Comparing auditory and visual category learning

Poster Presentation: Tuesday, May 21, 2024, 8:30 am – 12:30 pm, Banyan Breezeway
Session: Plasticity and Learning: Properties

Casey L. Roark1 (); 1University of New Hampshire

Introduction: Categorization is a fundamental skill that spans the senses. Categories enable quick identification of visual objects in our surroundings and phonemes and words in spoken speech. While categories are ubiquitous across modalities, the amodal and modality-specific mechanisms of perceptual category learning are not well understood. I investigated learning of artificial auditory and visual categories that shared a higher-level unidimensional rule structure. If learners build amodal category representations, they should benefit from simultaneous learning of categories from different modalities that share a higher-level structure. If learners build representations separately across modalities, their learning should either be unaffected or impaired by simultaneously learning categories from different modalities. Methods: Learners were randomly assigned to learn two auditory and two visual categories either simultaneously (interleaved) or separately (blocked). The higher-level category structure was the same across modalities – learning required selective attention to one dimension (temporal modulation, spatial frequency) while ignoring a category-irrelevant dimension (spectral modulation, orientation).
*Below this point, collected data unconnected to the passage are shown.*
With r²SCAN+U, we obtain for Tl2Np2O7 (C2/m) a ⟨q_Bader⟩(Tl) of 0.83 e, a ⟨q_Bader⟩(Np) of 2.85 e and a ⟨q_Bader⟩(O) of -1.05 e.
With r²SCAN, we obtain for K2Nd2IrO7 (R-3c) a ⟨q_Bader⟩(K) of 0.85 e, a ⟨q_Bader⟩(Nd) of 2.19 e, a ⟨q_Bader⟩(Ir) of 2.22 e and a ⟨q_Bader⟩(O) of -1.18 e.
With r²SCAN, we obtain for Sc3Ir (Pnma) a ⟨q_Bader⟩(Sc) of 1.13 e and a ⟨q_Bader⟩(Ir) of -3.39 e.
With r²SCAN+rVV10, we obtain for Cs2B12Br12 (R-3) a ⟨q_Bader⟩(Cs) of 0.85 e, a ⟨q_Bader⟩(B) of 0.46 e and a ⟨q_Bader⟩(Br) of -0.60 e.
Calculations on YMgPd4Al2 (R-3m) with r²SCAN yield a ⟨q_Bader⟩(Y) of 1.79 e, a ⟨q_Bader⟩(Mg) of 1.61 e, a ⟨q_Bader⟩(Pd) of -1.60 e and a ⟨q_Bader⟩(Al) of 1.50 e.
With r²SCAN, we obtain for cubic inverse Heusler Mn2RhGa a ⟨q_Bader⟩(Mn) of 0.51 e, a ⟨q_Bader⟩(Rh) of -1.08 e and a ⟨q_Bader⟩(Ga) of 0.06 e.
Calculations on HfCr2 (Cmcm) with r²SCAN yield a ⟨q_Bader⟩(Hf) of 1.13 e and a ⟨q_Bader⟩(Cr) of -0.56 e.
Calculations on LaGa2Al4 (Cmmm) with r²SCAN yield a ⟨q_Bader⟩(La) of 1.37 e, a ⟨q_Bader⟩(Ga) of -1.58 e and a ⟨q_Bader⟩(Al) of 0.45 e.
Calculations on BaGa2SiO6 (C2/c) with r²SCAN yield a ⟨q_Bader⟩(Ba) of 1.65 e, a ⟨q_Bader⟩(Ga) of 1.97 e, a ⟨q_Bader⟩(Si) of 3.33 e and a ⟨q_Bader⟩(O) of -1.49 e.
Calculations on AgSn4 (P4/nbm) with r²SCAN yield a ⟨q_Bader⟩(Ag) of -0.40 e and a ⟨q_Bader⟩(Sn) of 0.10 e.
Calculations on La2MgSnC (P4/mmm) with r²SCAN yield a ⟨q_Bader⟩(La) of 1.46 e, a ⟨q_Bader⟩(Mg) of 1.48 e, a ⟨q_Bader⟩(Sn) of -2.01 e and a ⟨q_Bader⟩(C) of -2.39 e.
Calculations on TaNbGe (Fmmm) with r²SCAN yield a ⟨q_Bader⟩(Ta) of 0.59 e, a ⟨q_Bader⟩(Nb) of 0.71 e and a ⟨q_Bader⟩(Ge) of -1.30 e.
With r²SCAN, we obtain for Cu2ZnSnSeS3 (P1) a ⟨q_Bader⟩(Cu) of 0.51 e, a ⟨q_Bader⟩(Zn) of 0.91 e, a ⟨q_Bader⟩(Sn) of 1.45 e, a ⟨q_Bader⟩(Se) of -0.72 e and a ⟨q_Bader⟩(S) of -0.88 e.
Calculations on Tl2HfSi3O9 (P63/m) with r²SCAN yield a ⟨q_Bader⟩(Tl) of 0.83 e, a ⟨q_Bader⟩(Hf) of 2.83 e, a ⟨q_Bader⟩(Si) of 3.33 e and a ⟨q_Bader⟩(O) of -1.61 e.
Calculations on SrSO4 (I41/a) with r²SCAN yield a ⟨q_Bader⟩(Sr) of 1.73 e, a ⟨q_Bader⟩(S) of 4.10 e and a ⟨q_Bader⟩(O) of -1.46 e.
Calculations on MgCu2Si (Cmcm) with r²SCAN yield a ⟨q_Bader⟩(Mg) of 1.62 e, a ⟨q_Bader⟩(Cu) of -0.50 e and a ⟨q_Bader⟩(Si) of -0.63 e.
Calculations on LuPoBr (Pmmn) with r²SCAN+rVV10 yield a ⟨q_Bader⟩(Lu) of 1.84 e, a ⟨q_Bader⟩(Po) of -1.13 e and a ⟨q_Bader⟩(Br) of -0.72 e.
With r²SCAN, we obtain for Ba2NF (I41/amd) a ⟨q_Bader⟩(Ba) of 1.38 e, a ⟨q_Bader⟩(N) of -1.87 e and a ⟨q_Bader⟩(F) of -0.89 e.
Calculations on Cs2Sn3I8 (C2/m) with r²SCAN+rVV10 yield a ⟨q_Bader⟩(Cs) of 0.83 e, a ⟨q_Bader⟩(Sn) of 0.99 e and a ⟨q_Bader⟩(I) of -0.58 e.
Calculations on BaNiZn3 (Pm-3m) with r²SCAN yield a ⟨q_Bader⟩(Ba) of 1.20 e, a ⟨q_Bader⟩(Ni) of -0.68 e and a ⟨q_Bader⟩(Zn) of -0.17 e.
With r²SCAN, we obtain for Mn2Co2NiIrAl2 (P-4m2) a ⟨q_Bader⟩(Mn) of 0.62 e, a ⟨q_Bader⟩(Co) of -0.72 e, a ⟨q_Bader⟩(Ni) of -1.25 e, a ⟨q_Bader⟩(Ir) of -2.48 e and a ⟨q_Bader⟩(Al) of 1.96 e.
Calculations on SrRhIrP2 (P3221) with r²SCAN yield a ⟨q_Bader⟩(Sr) of 1.43 e, a ⟨q_Bader⟩(Rh) of -0.26 e, a ⟨q_Bader⟩(Ir) of -0.58 e and a ⟨q_Bader⟩(P) of -0.29 e.
Calculations on SrGa2Sn (Pnma) with r²SCAN yield a ⟨q_Bader⟩(Sr) of 1.38 e, a ⟨q_Bader⟩(Ga) of -0.50 e and a ⟨q_Bader⟩(Sn) of -0.38 e.
With r²SCAN, we obtain for Hf9Mo4S (P63/mmc) a ⟨q_Bader⟩(Hf) of 0.78 e, a ⟨q_Bader⟩(Mo) of -1.32 e and a ⟨q_Bader⟩(S) of -1.75 e.
Calculations on CaCe2Te4 (I-42d) with r²SCAN+rVV10 yield a ⟨q_Bader⟩(Ca) of 1.47 e, a ⟨q_Bader⟩(Ce) of 1.67 e and a ⟨q_Bader⟩(Te) of -1.20 e.
Calculations on KLiBaBr4 (P21/m) with r²SCAN+rVV10 yield a ⟨q_Bader⟩(K) of 0.85 e, a ⟨q_Bader⟩(Li) of 0.89 e, a ⟨q_Bader⟩(Ba) of 1.58 e and a ⟨q_Bader⟩(Br) of -0.83 e.
With r²SCAN, we obtain for LaY3Ru (Cm) a ⟨q_Bader⟩(La) of 0.53 e, a ⟨q_Bader⟩(Y) of 0.70 e and a ⟨q_Bader⟩(Ru) of -2.65 e.
Calculations on Rb2Cu2VTe4 (C222) with r²SCAN+rVV10 yield a ⟨q_Bader⟩(Rb) of 0.79 e, a ⟨q_Bader⟩(Cu) of 0.19 e, a ⟨q_Bader⟩(V) of 1.16 e and a ⟨q_Bader⟩(Te) of -0.78 e.
With r²SCAN, we obtain for Rb3AgBe2F8 (P-3m1) a ⟨q_Bader⟩(Rb) of 0.91 e, a ⟨q_Bader⟩(Ag) of 0.79 e, a ⟨q_Bader⟩(Be) of 1.78 e and a ⟨q_Bader⟩(F) of -0.89 e.
Calculations on Hf2RhZn (P4/mmm) with r²SCAN yield a ⟨q_Bader⟩(Hf) of 1.40 e, a ⟨q_Bader⟩(Rh) of -1.74 e and a ⟨q_Bader⟩(Zn) of -1.06 e.
With r²SCAN, we obtain for K3Ba2PaO6 (C2/m) a ⟨q_Bader⟩(K) of 0.82 e, a ⟨q_Bader⟩(Ba) of 1.51 e, a ⟨q_Bader⟩(Pa) of 2.83 e and a ⟨q_Bader⟩(O) of -1.38 e.
Calculations on MgNi2Si (P63/mmc) with r²SCAN yield a ⟨q_Bader⟩(Mg) of 1.61 e, a ⟨q_Bader⟩(Ni) of -0.85 e and a ⟨q_Bader⟩(Si) of 0.09 e.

After 400 training trials (interleaved: auditory and visual together; blocked: auditory then visual or vice versa), participants completed two separate generalization test blocks for both modalities (counterbalanced order). Results: When learning categories separately, accuracies were no different across modalities, indicating that the categories were well-matched for difficulty. When learning categories simultaneously, learners were significantly more accurate for visual than auditory categories. Importantly, there were no significant differences in test performance across blocked and interleaved training conditions in either modality. Conclusion: These results indicate that learners build separate, modality-specific representations even when learning auditory and visual categories simultaneously. Further, learners do not exploit the shared amodal structure of categories across modalities to facilitate learning. These results have important implications for understanding learning of real-world categories, which are often multimodal, and highlights the importance of considering the role of modality in models of category learning.